▶ [YOUR GOAL] Please show every line from the entries that carries the word "experiments".

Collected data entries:
• • • • • • •
According to HSE06+D3(BJ), substitutional Cl on the Se site (site 2 of 2) in S1 Se2 [No. 4] (1 of 24 replaced) has a theoretical widest band gap in the vicinity of the Fermi level of 1.270 eV, a theoretical ε(lowest unoccupied) − ε(highest occupied) of 0.946 eV, a total spin moment m_s of the cell of 1 μB and a maximum site-projected spin moment of 0.336 μB.
At the DD-r2SCANH level, a neutral S-on-Te antisite in In2 S1 Te2 [No. 8] (supercell of 35 atoms) shows a theoretical widest band gap in the vicinity of the Fermi level of 2.284 eV and a theoretical ε(lowest unoccupied) − ε(highest occupied) of 2.284 eV.
According to DFT (LDA), a neutral Te vacancy defect (site 2 of 2) in Cd2 Hg2 Se1 Te3 [No. 25] (supercell of 32 atoms) has a theoretical widest band gap in the vicinity of the Fermi level of 0.487 eV and a theoretical ε(lowest unoccupied) − ε(highest occupied) of 0.487 eV.
According to DFT-PBEsol, substitutional Pb on the In site (site 2 of 2) in Br3 In1 Tl1 [No. 146] (1 of 6 replaced) (remark: doubtful: the moment doesn't fit the electron count, so bands are partly filled on this k-mesh) has a theoretical widest band gap in the vicinity of the Fermi level of 0.371 eV and a theoretical ε(lowest unoccupied) − ε(highest occupied) of 0.000 eV.
At the DFT-HSE06 level, SrLa2HfO6 [R3] shows a theoretical widest band gap in the vicinity of the Fermi level of 5.709 eV and a theoretical ε(lowest unoccupied) − ε(highest occupied) of 5.709 eV.
According to DFT-HSE06, a neutral O vacancy defect in Br2 Fe1 H4 O2 [No. 12] (supercell of 36 atoms) has a theoretical widest band gap in the vicinity of the Fermi level of 3.616 eV, a theoretical ε(lowest unoccupied) − ε(highest occupied) of 3.616 eV, a total spin moment m_s of the cell of 16 μB and a maximum site-projected spin moment of 3.574 μB.
According to DFT-r2SCAN, substitutional Te on the S site (3-fold site) in aluminium sulphide [No. 109] (1 of 24 replaced) has a theoretical widest band gap in the vicinity of the Fermi level of 3.164 eV and a theoretical ε(lowest unoccupied) − ε(highest occupied) of 3.164 eV. In experiments on undoped Al2S3 (P61), the band gap is 4.1 eV.
At the DFT-HSE06 level, substitutional Sb on the S site (site 1 of 3) in S1 Se1 Zn2 [No. 6] (1 of 6 replaced) (remark: doubtful) shows a theoretical widest band gap in the vicinity of the Fermi level of 1.107 eV, a total spin moment m_s of the cell of 0.500 μB and a maximum site-projected spin moment of 0.214 μB.
At the DFT-HSE06 level, Te substituting for S (site 1 of 3) in Cd2Hg2S3Se [Pm] (1 in 12) shows a theoretical widest band gap in the vicinity of the Fermi level of 0.879 eV and a theoretical ε(lowest unoccupied) − ε(highest occupied) of 0.879 eV.
At the B1WC level, substitutional Ir on the Rh site in Ag1 Ca1 H6 Rh1 [No. 216] (1 of 4 replaced) shows a theoretical widest band gap in the vicinity of the Fermi level of 3.217 eV and a theoretical ε(lowest unoccupied) − ε(highest occupied) of 3.217 eV.
At the DFT-HSE06 level, substitutional Pb on the vanadium site in yttrium orthovanadate [No. 15] (1 of 4 replaced) shows a theoretical widest band gap in the vicinity of the Fermi level of 3.429 eV, a theoretical ε(lowest unoccupied) − ε(highest occupied) of 0.000 eV, a total spin moment m_s of the cell of 1 μB and a maximum site-projected spin moment of 0.269 μB. Experiment gives undoped YVO4 (I41/amd) a band gap of 3.7 eV (host lattice of activated phosphor).
At the DFT-HSE06 level, Co5 Sb5 Ta4 [No. 82] shows a theoretical widest band gap in the vicinity of the Fermi level of 1.522 eV and a theoretical ε(lowest unoccupied) − ε(highest occupied) of 1.522 eV.
At the DFT-r2SCAN level, Al4 As6 Ga1 In1 [No. 6] shows a theoretical widest band gap in the vicinity of the Fermi level of 1.522 eV and a theoretical ε(lowest unoccupied) − ε(highest occupied) of 1.522 eV.
According to PBEsol+SOC, substitutional Se on the Si site (site 2 of 2) in 4H-silicon carbide (1 of 16 replaced) has a theoretical widest band gap in the vicinity of the Fermi level of 0.648 eV and a theoretical ε(lowest unoccupied) − ε(highest occupied) of 0.000 eV. As measured, undoped SiC (4H, P63mc) has a band gap of 3.2 eV (300 K).
According to DD-r2SCANH, a neutral Cd vacancy (site 1 of 4) in Cd4SeTe3 [Pc] (32-atom cell) has a theoretical widest band gap in the vicinity of the Fermi level of 1.391 eV and a maximum site-projected spin moment of 0.194 μB.
At the PBE0-1/3+SOC level, a neutral Se-on-S antisite (site 3 of 3) in Hg1 S3 Se2 Zn4 [No. 44] (supercell of 30 atoms) shows a theoretical widest band gap in the vicinity of the Fermi level of 3.175 eV and a theoretical ε(lowest unoccupied) − ε(highest occupied) of 3.175 eV.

Simulation summary

trigonal Al1 As2 Ga1 (P3m1, No. 156) was studied in DFT-LDA, where its harmonic mean of the directional hole effective masses equals 0.147 mₑ.
Within GGA-PBEsol, NiAl7 (C2/m) (-1.5% biaxial strain in the (001) plane) is found to have a volume per atom of 15 Å³/atom.
Within MACE-MPA-0 (machine-learned potential), anti-Ruddlesden-Popper Ba4Sb2O (I4/mmm) is found to have a volume per atom of 37 Å³/atom. In the lab, it shows a volume of 33.55 Å³/atom (diffraction).
Within SevenNet-l3i5 (machine-learned potential), rhombohedral N2 Nb3 (R-3m, No. 166) is found to have a bulk modulus B of 194 GPa.
cubic Hf1 Ni1 Si1 (F-43m, No. 216) was studied in GGA-PBEsol, where its bulk modulus B equals 172 GPa.
Within GGA-PBEsol, rhombohedral Co3 Li2 O8 Ta1 (R-3m, No. 166) (+2% uniaxial strain along [0001]) is found to have a volume per atom of 10 Å³/atom.
D022 MoAl3 was studied in EAM (force field) (remark: doubtful: it relaxed to a cell whose proportions differ from the given one's by over 8%), where its single-crystal elastic constant C44 equals 25.68 GPa and its isotropic Poisson ratio (VRH) equals 0.336.
Within GGA-PBE, ferroelectric LiTaO3 (R3c, No. 161) (+1.6% uniaxial strain along [0001]) is found to have an E(ε) − E(0) of 1.744 meV per atom and an applied uniaxial stress (σ > 0 for tension) of 3.420 GPa.
Within SevenNet-0 (machine-learned potential), monoclinic Ge1 N4 Si2 (P21/m, No. 11) (-0.5% uniaxial strain along [001]) is found to have a volume per atom of 11 Å³/atom.
Within GGA-PBEsol, RuOS (Pmn21) is found to have a theoretical direct gap Eg,dir of 1.354 eV.
rhombohedral Co1 Ru1 Si4 (R-3m, No. 166) was studied in RPBE, where its theoretical band gap Eg equals 0.0 eV.
Within DFT-LDA, rock-salt SnSe (Fm-3m, No. 225) is found to have a volume per atom of 26 Å³/atom. Experimentally, it has a volume of 27.27 Å³/atom (diffraction).
Within HSEsol, CsKNiF6 (F-43m) is found to have a theoretical direct gap Eg,dir of 4.286 eV.
Within GGA-PBEsol, cubic I2 Sr1 (Fm-3m, No. 225) is found to have a volume per atom of 41 Å³/atom. As measured, I2 Sr1 (Pbca) has a volume of 41.45 Å³/atom (diffraction).
Within GGA-PBE, In2GaAsSb2 (Pm) is found to have a theoretical band gap Eg of 0.0 eV.
epsilon-InSe (P-6m2) was studied in PBE+D3(BJ), where its unit-cell parameter a equals 4.038 Å, its lattice parameter c equals 16.61 Å, its ρ equals 5.487 g/cm3, its average distance from each atom to its closest neighbor equals 2.662 Å, its shortest bond length from In to its first coordination sphere equals 2.662 Å and its maximum distance from In to its first-shell neighbors equals 2.794 Å. Experimentally, it has a = 4.005, c = 16.64 Å (X-ray diffraction). Experimentally, InSe (phase not stated) has a density of 5.55 g/cm³.
Within r²SCAN, a sheet of Cl3 Cr1 is found to have a theoretical band gap Eg of 2.7 eV.
trigonal Al1 B1 N2 (P3m1, No. 156) was studied in HSE06@PBE, where its theoretical direct gap Eg,dir equals 6.139 eV.
Within revPBE, trigonal Ba2 La1 O9 Ti3 (P-3m1, No. 164) (remark: doubtful: it includes the strain energy of another functional's geometry) is found to have a ΔEf of -3.1 eV atom⁻¹.
Within PET-OMat-S (machine-learned potential), cubic Ag1 Li2 Tl1 (Fm-3m, No. 225) (on the lattice of Li2AgSn) is found to have a bulk modulus B of 42 GPa.
cubic Al1 B1 Sc3 (Pm-3m, No. 221) (at 6 GPa) was studied in r²SCAN, where its D(E) averaged from about 0.2 eV below to about 0.2 eV above EF equals 1.043 states/eV per atom.
Within optB88-vdW, C15 NaPt2 (Fd-3m) (remark: doubtful) is found to have a D(E) averaged from about 0.2 eV below to about 0.2 eV above EF of 0.415 states/eV per atom.
Within GGA-PBEsol, monoclinic Li2 O3 Pb1 (C2/c, No. 15) (remark: doubtful) is found to have an ε∞ (isotropic average) of 5.489 and a n∞ (orientational average) of 2.343.
rhombohedral Cr1 O2 Pt1 (R-3m, No. 166) was studied in GGA-PBEsol (remark: not the ground state), where its spin polarization P close to the Fermi level equals -0.58 % and its max. atomic spin moment ms equals 2.765 μB.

| crystal | space group | system | method | remark | result |
|---|---|---|---|---|---|
| La₃O₈ | Cm, #8 | - | DFT-r2SCAN | - | enthalpy of formation -2.5 eV per atom |
| Yb₅Te₄S | R3̄m, #166 | - | r2SCAN+rVV10 | - | ρ_calc 8.29 g/cm^3; decomposition energy ΔEd (compound minus competing phases) 37 meV atom⁻¹; cohesive energy of the solid 4.37 eV per atom |
| Pu₂Ba₂KO₆F (100) surface | Cmc2₁, #36 | slab: large | the study of adsorption in HSE06+D4 (starting from r2SCAN+rVV10's structures) | - | ΔE_ads(CO) at the HSE06-D4 level -0.94 eV |
| UTlO₃ | Pm3̄m, #221 | - | DFT-r2SCAN | - | atomic volume 16 A^3/atom |
| Y2InN | Cmcm | - | DFT-r2SCAN | - | ρ_calc 6.21 g/cm^3; decomposition energy ΔEd (compound minus competing phases) 76 meV atom⁻¹; cohesive energy of the solid 5.08 eV per atom; DOS at the Fermi level 0.31 per eV per atom |
| wolframite-type MoMgO₄ (010) surface | P2/c, #13 | - | DFT-r2SCAN | - | E_vac − E_VBM 7.2 eV |
| Nb₁₂Cs₅O₃₂ | C2/m, #12 | - | DFT-r2SCAN | - | bulk modulus K 53 GPa |
| Pt3Cu2 | P3m1 | (0001) surface | DFT-r2SCAN | - | surface energy per unit area 1.1 J/m^2 |
| AlGaMgON₂ | Cmc2₁, #36 | - | DFT-r2SCAN | - | enthalpy of formation -1.6 eV per atom |
| PdBiO₂ | P2₁/m, #11 | - | DFT-r2SCAN | - | ρ_calc 8.96 g/cm^3; decomposition energy ΔEd (compound minus competing phases) 179 meV atom⁻¹; cohesive energy of the solid 3.80 eV per atom; DOS at the Fermi level 0.21 per eV per atom |
| Cs2TeO4 | Pnma | (001) surface | r2SCAN+rVV10 | - | E_vac − E_VBM 5.8 eV |
| HfZnN₂ | P3m1, #156 | carriers: holes | HSE06 with spin-orbit coupling where it matters, at 300 K | - | valence-band DOS effective mass md* from HSE06 0.61 m₀ |
| Hf₂CsGe₂S₂ | I4/mmm, #139 | - | r2SCAN+rVV10 | - | decomposition energy ΔEd (compound minus competing phases) 172 meV atom⁻¹; DOS at the Fermi level 0.35 per eV per atom |
| Cu3Be5Fe2O5 | P3m1 | - | DFT-r2SCAN | the magnetic order is undecided | net spin moment 0.4 μ_B/atom |
| CuNiSr | P3̄m1, #164 | - | DFT-PBEsol | - | atomic volume 22 A^3/atom |
| GaTi₄O₂ | R3m, #160 | - | a learned potential, on a structure that the potential relaxed and DFT didn't | - | V_MLIP (MLIP-relaxed geometry, not DFT-relaxed) 13.32 A^3/atom; energy of formation ΔEf from a machine-learned interatomic potential at the geometry optimized with that potential rather than DFT -1.549 eV per atom; energy relative to competing phases from a machine-learning potential, on a geometry optimized with the potential but not with DFT 255 meV atom⁻¹ |
| InPt (511̄) surface | C2/m, #12 | - | DFT-r2SCAN | - | surface energy per unit area 1.1 J/m^2 |
| Li₈Zn₄GaGe₂VS₁₆ (112) surface | I4̄, #82 | - | band alignment in G0W0 (on r2SCAN's bands) | from the mean of two faces 0.3 eV apart | G₀W₀ ionization energy (IE) of the lowest-energy facet 7.15 eV; EA (G0W0) 4.35 eV |
| Y₂Ge₃S₃Br₃ | P3̄1m, #162 | - | DFT-r2SCAN | - | net spin moment 0.0 μ_B/atom |
| GdSb11As12Te36 | Cm | - | r2SCAN+rVV10 | the magnetic order is undecided | largest atomic magnetic moment 7.03 μ_B; saturation magnetic polarisation Js 0.04 T; FM stabilisation energy against the most favourable competing order 0.0 meV per magnetic atom |
| SnFeHf | F4̄3m, #216 | - | DFT-r2SCAN | - | largest atomic magnetic moment 2.04 μ_B; saturation magnetic polarisation Js 0.35 T; modulus of the electron spin polarization P(EF) 28 %; FM stabilisation energy against the most favourable competing order 23 meV per magnetic atom |
| MoZrSc₂N₄ (111) surface | Pmmn, #59 | - | DFT-r2SCAN | - | surface energy per unit area 2.4 J/m^2 |
| Ni₂HfSi₂ (103) surface | I4/mmm, #139 | spin-unpolarized | DFT-r2SCAN | - | surface energy per unit area 1.8 J/m^2 |
| Zn₂Mg₇As₂Te₆ | P3̄m1, #164 | - | r2SCAN+rVV10 | - | ρ_calc 4.99 g/cm^3; decomposition energy ΔEd (compound minus competing phases) 21 meV atom⁻¹; cohesive energy of the solid 3.02 eV per atom |
| Zr₅N₆F₂ | R3̄m, #166 | - | r2SCAN+rVV10 | - | ρ_calc 6.16 g/cm^3; decomposition energy ΔEd (compound minus competing phases) 67 meV atom⁻¹; cohesive energy of the solid 6.93 eV per atom |
| InAsO₄ | P2₁/c, #14 | - | r2SCAN+rVV10 | - | net spin moment 0.0 μ_B/atom |
| WNa₅SbSe₈ (110) surface | I4̄m2, #119 | - | r2SCAN+rVV10 | - | surface energy per unit area 0.3 J/m^2 |
| V₂PbO₇ | P3̄1c, #163 | - | r2SCAN+U | - | rigidity modulus 21 GPa; Young's modulus 50 GPa |
| Be₃CdSe₄ | Pmn2₁, #31 | - | r2SCAN+rVV10 | - | ρ_calc 4.86 g/cm^3; decomposition energy ΔEd (compound minus competing phases) 38 meV atom⁻¹; cohesive energy of the solid 3.83 eV per atom |
| VMn₄N₅ | I4̄, #82 | - | DFT-r2SCAN | - | largest atomic magnetic moment 3.33 μ_B; saturation magnetic polarisation Js 0.00 T; FM stabilisation energy against the most favourable competing order -226 meV per magnetic atom |
| SnAlPt₈Ge₆ | Pm, #6 | - | DFT-r2SCAN | - | ρ_calc 13.32 g/cm^3; DOS at the Fermi level 0.24 per eV per atom |
| InPt₄La (110) surface | F4̄3m, #216 | - | DFT-r2SCAN | - | work function φ 4.0 eV |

First-principles data

With r2SCAN, we obtain for ZnFe2TcO6 (R-3) a formation enthalpy of -1.62 eV/atom.
Calculations on LiLaPtPb (F-43m, no. 216) with PBE yield a formation enthalpy of -0.70 eV/atom.
Calculations on TlAlTe2 (I-4m2) with r2SCAN+rVV10 yield a formation enthalpy of -0.47 eV/atom.
Calculations on NaMnGe2O6 (C2/c) with PBEsol yield a formation enthalpy of -1.73 eV/atom.
Calculations on Na3SbS4 (I-43m) with r2SCAN yield a net magnetic moment μ of 0.00 Bohr magnetons per atom.
Calculations on copper(II) bromide (P21/c, no. 14) with r2SCAN+D4 yield a maximum local moment m_max of 0.49 μ_B, a saturation magnetisation μ_0M_s of 0.00 T and a min(E_non-FM) − E_FM of -7 meV per magnetic atom. Experimentally, CuBr2 (C2/m) has an ordered moment of 0.39 μB (for Cu, at 1.8 K, by neutron diffraction, on a powder).
Calculations on Cs2HfO3 (Cmcm, no. 63) with HSE06 yield a mean atomic volume of 21.7 Å³/atom.
Calculations on Hf2PdCu (Amm2, no. 38) with PBE yield a bulk elastic modulus of 138 GPa.
Calculations on antimony trioxide (C2/m, no. 12) with r2SCAN yield a calculated VBM–CBM gap of 3.37 eV. In experiments on Sb2O3 (phase not stated), the band gap is 4.2 eV.
Calculations on perovskite-type ScRh3B with r2SCAN yield a ratio of the DOS at E_F to the average DOS on the emptier side of 3.55 and a mean DOS on the emptier side of the Fermi level of 0.18 per eV per atom.
Calculations on Mn4SnBi3 (Pmm2, no. 25) with r2SCAN yield a net magnetic moment μ of 1.88 Bohr magnetons per atom.
Calculations on D022-Mn3Ga (I4/mmm, no. 139) with r2SCAN yield a bulk elastic modulus of 102 GPa.
With r2SCAN, we obtain for RhSiB (F-43m, no. 216) a formation enthalpy of 0.18 eV/atom.
Calculations on CoSn(BO3)2 (R-3, no. 148) (double counting: following, kelvin: 600) with PBEsol+DMFT at 600 K with no U on the anions yield a proportion of states on the magnetic ions at the poorer edge of the DMFT band gap, defined as 0 if the gap is absent or set by a broad band of 3 %.
Calculations on LiSr2IrO6 (I4/m, no. 87) with PBE yield a mean atomic volume of 12.5 Å³/atom.
Calculations on cubic potassium hexabromorhenate with r2SCAN+rVV10 yield a mass density of 4.51 g/cc, an energy relative to competing phases of -76 meV/atom and an E_coh of 3.26 eV/atom. Experimentally, it has a density of 4.4 g/cm³ (J1_1 type, X-ray density).
With r2SCAN+rVV10, we obtain for TlCuMn2Te3 (Cmme, no. 67) a maximum local moment m_max of 4.15 μ_B, a saturation magnetisation μ_0M_s of 0.00 T and a min(E_non-FM) − E_FM of -173 meV per magnetic atom.
Calculations on Cs2TiS3 (Cmcm, no. 63) with r2SCAN+rVV10 yield a mean atomic volume of 37.2 Å³/atom.
With HSE06, we obtain for K2HfI6 (P-3m1, no. 164) a calculated VBM–CBM gap of 3.03 eV.
With r2SCAN, we obtain for RbBaCuC4 (I4mm, no. 107) a mean atomic volume of 24.4 Å³/atom.
Calculations on K2PtBi2 (Cmcm) with r2SCAN+rVV10 yield a net magnetic moment μ of 0.00 Bohr magnetons per atom.
Calculations on KWF6 (Imm2, no. 44) with r2SCAN+U yield a mass density of 4.07 g/cc and an energy relative to competing phases of 49 meV/atom.
With HSE06 with spin-orbit coupling, we obtain for MgPo (P42/mnm) an E_g,dir − E_g (HSE06+SOC) of 0.00 eV and an E_g(HSE06) − E_g(HSE06+SOC) of 0.77 eV.
With HSE06, we obtain for Li3GaAs2 (I-42d, no. 122) a calculated direct band gap of 1.79 eV.
With r2SCAN, we obtain for MgFe2Ga2N5 (C2, no. 5) a net magnetic moment μ of 0.10 Bohr magnetons per atom.
Calculations on KCuTe (P63/mmc, no. 194) with PBE yield a mass density of 4.29 g/cc, an energy relative to competing phases of -22 meV/atom and an E_coh of 2.87 eV/atom.
Calculations on magnesium silver antimonide (Cmcm, no. 63) with r2SCAN yield a mass density of 6.15 g/cc, an energy relative to competing phases of 93 meV/atom, an E_coh of 2.57 eV/atom and a N(E_F) of 0.36 per eV per atom.
With G0W0@r2SCAN (with r2SCAN's spin-orbit coupling added), we obtain for Rb2TlScBr6 (Fm-3m) a calculated direct bandgap E_g,dir (G0W0 with SOC) of 5.24 eV and a calculated ΔE_g (direct minus fundamental, SOC-corrected G0W0) of 0.00 eV.
With DD-r2SCANH, we obtain for trigonal lithium potassium sulfate an E_g^dir − E_g (DD-r2SCANH) of 0.00 eV.
Calculations on BaCaCl4 (P21/c, no. 14) with r2SCAN+rVV10 yield a mass density of 3.38 g/cc, an energy relative to competing phases of 15 meV/atom and an E_coh of 4.52 eV/atom.
Calculations on Be2B2O5 (Ccc2) with DD-r2SCANH yield an E_g^dir − E_g (DD-r2SCANH) of 0.20 eV.
With PBE, we obtain for ReP2 (Pnnm) (no spin) a modulus of rigidity (G) of 121 GPa and an elastic modulus of 301 GPa.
• • • • • • •
▶ [RESULT]
According to DFT-r2SCAN, substitutional Te on the S site (3-fold site) in aluminium sulphide [No. 109] (1 of 24 replaced) has a theoretical widest band gap in the vicinity of the Fermi level of 3.164 eV and a theoretical ε(lowest unoccupied) − ε(highest occupied) of 3.164 eV. In experiments on undoped Al2S3 (P61), the band gap is 4.1 eV.
Calculations on antimony trioxide (C2/m, no. 12) with r2SCAN yield a calculated VBM–CBM gap of 3.37 eV. In experiments on Sb2O3 (phase not stated), the band gap is 4.2 eV.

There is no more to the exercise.